• [Prompt]: Of the lines below, write out exactly those from the line with "band 0.00 eV" through the line with "We ran LDA on", both included, and skip the rest.

• [Input material]:
—————

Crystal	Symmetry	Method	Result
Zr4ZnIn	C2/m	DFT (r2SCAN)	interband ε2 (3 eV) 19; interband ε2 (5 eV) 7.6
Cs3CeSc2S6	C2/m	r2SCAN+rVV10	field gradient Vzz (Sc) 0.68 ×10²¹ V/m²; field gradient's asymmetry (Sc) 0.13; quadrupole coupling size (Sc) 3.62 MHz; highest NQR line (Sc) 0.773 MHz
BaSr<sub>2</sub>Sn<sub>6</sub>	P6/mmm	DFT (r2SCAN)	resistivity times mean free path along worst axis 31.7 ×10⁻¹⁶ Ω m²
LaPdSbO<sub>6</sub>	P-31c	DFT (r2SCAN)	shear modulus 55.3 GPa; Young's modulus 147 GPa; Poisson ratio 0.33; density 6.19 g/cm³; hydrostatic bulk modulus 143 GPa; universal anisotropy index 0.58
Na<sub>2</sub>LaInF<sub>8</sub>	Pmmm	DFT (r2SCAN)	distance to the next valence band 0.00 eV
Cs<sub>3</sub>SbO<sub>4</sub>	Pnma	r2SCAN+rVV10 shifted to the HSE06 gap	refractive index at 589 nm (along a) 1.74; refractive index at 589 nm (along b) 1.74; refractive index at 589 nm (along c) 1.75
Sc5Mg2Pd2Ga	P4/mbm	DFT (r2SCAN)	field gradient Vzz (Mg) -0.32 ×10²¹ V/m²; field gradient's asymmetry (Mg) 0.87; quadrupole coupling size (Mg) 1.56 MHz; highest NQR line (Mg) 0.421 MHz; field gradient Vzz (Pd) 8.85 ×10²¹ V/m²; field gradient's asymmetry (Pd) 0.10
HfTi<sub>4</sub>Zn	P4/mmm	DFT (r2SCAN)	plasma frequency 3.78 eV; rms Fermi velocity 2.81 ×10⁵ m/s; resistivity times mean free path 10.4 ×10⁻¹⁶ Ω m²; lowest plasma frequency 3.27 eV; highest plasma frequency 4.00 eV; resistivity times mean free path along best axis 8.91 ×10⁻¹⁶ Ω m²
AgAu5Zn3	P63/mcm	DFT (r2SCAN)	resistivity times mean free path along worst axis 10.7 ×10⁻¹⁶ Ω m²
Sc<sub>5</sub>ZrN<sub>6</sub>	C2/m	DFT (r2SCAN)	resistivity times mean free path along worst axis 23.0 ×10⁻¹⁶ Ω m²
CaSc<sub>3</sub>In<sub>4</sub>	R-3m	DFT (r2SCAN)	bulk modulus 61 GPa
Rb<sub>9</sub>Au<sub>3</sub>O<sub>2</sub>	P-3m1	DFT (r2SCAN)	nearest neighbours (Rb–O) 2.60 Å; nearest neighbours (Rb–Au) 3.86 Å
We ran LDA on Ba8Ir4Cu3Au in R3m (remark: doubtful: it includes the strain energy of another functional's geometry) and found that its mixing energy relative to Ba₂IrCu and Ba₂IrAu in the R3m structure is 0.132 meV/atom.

—————

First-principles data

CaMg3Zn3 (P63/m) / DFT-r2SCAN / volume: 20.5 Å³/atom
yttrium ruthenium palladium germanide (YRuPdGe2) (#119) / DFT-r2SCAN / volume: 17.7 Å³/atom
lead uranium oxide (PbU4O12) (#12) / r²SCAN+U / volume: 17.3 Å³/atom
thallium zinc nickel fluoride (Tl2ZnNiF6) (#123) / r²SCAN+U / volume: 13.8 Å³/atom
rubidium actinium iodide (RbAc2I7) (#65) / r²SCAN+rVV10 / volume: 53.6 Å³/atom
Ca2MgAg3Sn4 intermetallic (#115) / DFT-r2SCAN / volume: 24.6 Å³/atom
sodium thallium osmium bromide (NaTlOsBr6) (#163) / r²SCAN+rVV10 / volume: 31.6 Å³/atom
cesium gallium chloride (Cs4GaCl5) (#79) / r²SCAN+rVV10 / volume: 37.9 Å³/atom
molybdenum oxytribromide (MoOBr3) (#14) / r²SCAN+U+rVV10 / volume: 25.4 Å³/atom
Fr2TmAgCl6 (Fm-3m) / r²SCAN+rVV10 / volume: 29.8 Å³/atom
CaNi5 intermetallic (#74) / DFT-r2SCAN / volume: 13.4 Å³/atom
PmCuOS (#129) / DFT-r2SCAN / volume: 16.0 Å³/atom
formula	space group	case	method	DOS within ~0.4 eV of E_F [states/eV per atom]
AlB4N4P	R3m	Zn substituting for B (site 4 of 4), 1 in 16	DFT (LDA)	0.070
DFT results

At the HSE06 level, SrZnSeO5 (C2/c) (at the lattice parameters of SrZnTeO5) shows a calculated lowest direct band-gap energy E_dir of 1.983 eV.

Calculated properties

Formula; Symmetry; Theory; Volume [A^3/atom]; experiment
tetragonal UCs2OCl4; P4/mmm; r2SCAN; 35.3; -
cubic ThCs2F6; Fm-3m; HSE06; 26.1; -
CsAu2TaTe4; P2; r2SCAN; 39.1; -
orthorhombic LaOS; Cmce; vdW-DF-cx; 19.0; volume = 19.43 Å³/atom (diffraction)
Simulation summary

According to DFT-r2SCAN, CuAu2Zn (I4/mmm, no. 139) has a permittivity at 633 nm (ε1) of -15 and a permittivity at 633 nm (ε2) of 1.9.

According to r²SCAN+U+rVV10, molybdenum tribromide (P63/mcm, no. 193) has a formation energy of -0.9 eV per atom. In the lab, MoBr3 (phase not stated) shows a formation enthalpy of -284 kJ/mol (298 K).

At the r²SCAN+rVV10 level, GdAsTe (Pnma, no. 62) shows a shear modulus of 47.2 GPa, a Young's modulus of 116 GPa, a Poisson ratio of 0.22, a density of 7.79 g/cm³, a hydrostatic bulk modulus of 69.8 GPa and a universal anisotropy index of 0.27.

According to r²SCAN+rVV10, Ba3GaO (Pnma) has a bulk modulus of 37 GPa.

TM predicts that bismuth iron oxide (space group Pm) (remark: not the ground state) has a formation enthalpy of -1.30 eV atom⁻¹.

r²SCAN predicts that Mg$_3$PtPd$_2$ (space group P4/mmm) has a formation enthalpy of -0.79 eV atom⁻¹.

—————

• [Reply]:
Na<sub>2</sub>LaInF<sub>8</sub>	Pmmm	DFT (r2SCAN)	distance to the next valence band 0.00 eV
Cs<sub>3</sub>SbO<sub>4</sub>	Pnma	r2SCAN+rVV10 shifted to the HSE06 gap	refractive index at 589 nm (along a) 1.74; refractive index at 589 nm (along b) 1.74; refractive index at 589 nm (along c) 1.75
Sc5Mg2Pd2Ga	P4/mbm	DFT (r2SCAN)	field gradient Vzz (Mg) -0.32 ×10²¹ V/m²; field gradient's asymmetry (Mg) 0.87; quadrupole coupling size (Mg) 1.56 MHz; highest NQR line (Mg) 0.421 MHz; field gradient Vzz (Pd) 8.85 ×10²¹ V/m²; field gradient's asymmetry (Pd) 0.10
HfTi<sub>4</sub>Zn	P4/mmm	DFT (r2SCAN)	plasma frequency 3.78 eV; rms Fermi velocity 2.81 ×10⁵ m/s; resistivity times mean free path 10.4 ×10⁻¹⁶ Ω m²; lowest plasma frequency 3.27 eV; highest plasma frequency 4.00 eV; resistivity times mean free path along best axis 8.91 ×10⁻¹⁶ Ω m²
AgAu5Zn3	P63/mcm	DFT (r2SCAN)	resistivity times mean free path along worst axis 10.7 ×10⁻¹⁶ Ω m²
Sc<sub>5</sub>ZrN<sub>6</sub>	C2/m	DFT (r2SCAN)	resistivity times mean free path along worst axis 23.0 ×10⁻¹⁶ Ω m²
CaSc<sub>3</sub>In<sub>4</sub>	R-3m	DFT (r2SCAN)	bulk modulus 61 GPa
Rb<sub>9</sub>Au<sub>3</sub>O<sub>2</sub>	P-3m1	DFT (r2SCAN)	nearest neighbours (Rb–O) 2.60 Å; nearest neighbours (Rb–Au) 3.86 Å
We ran LDA on Ba8Ir4Cu3Au in R3m (remark: doubtful: it includes the strain energy of another functional's geometry) and found that its mixing energy relative to Ba₂IrCu and Ba₂IrAu in the R3m structure is 0.132 meV/atom.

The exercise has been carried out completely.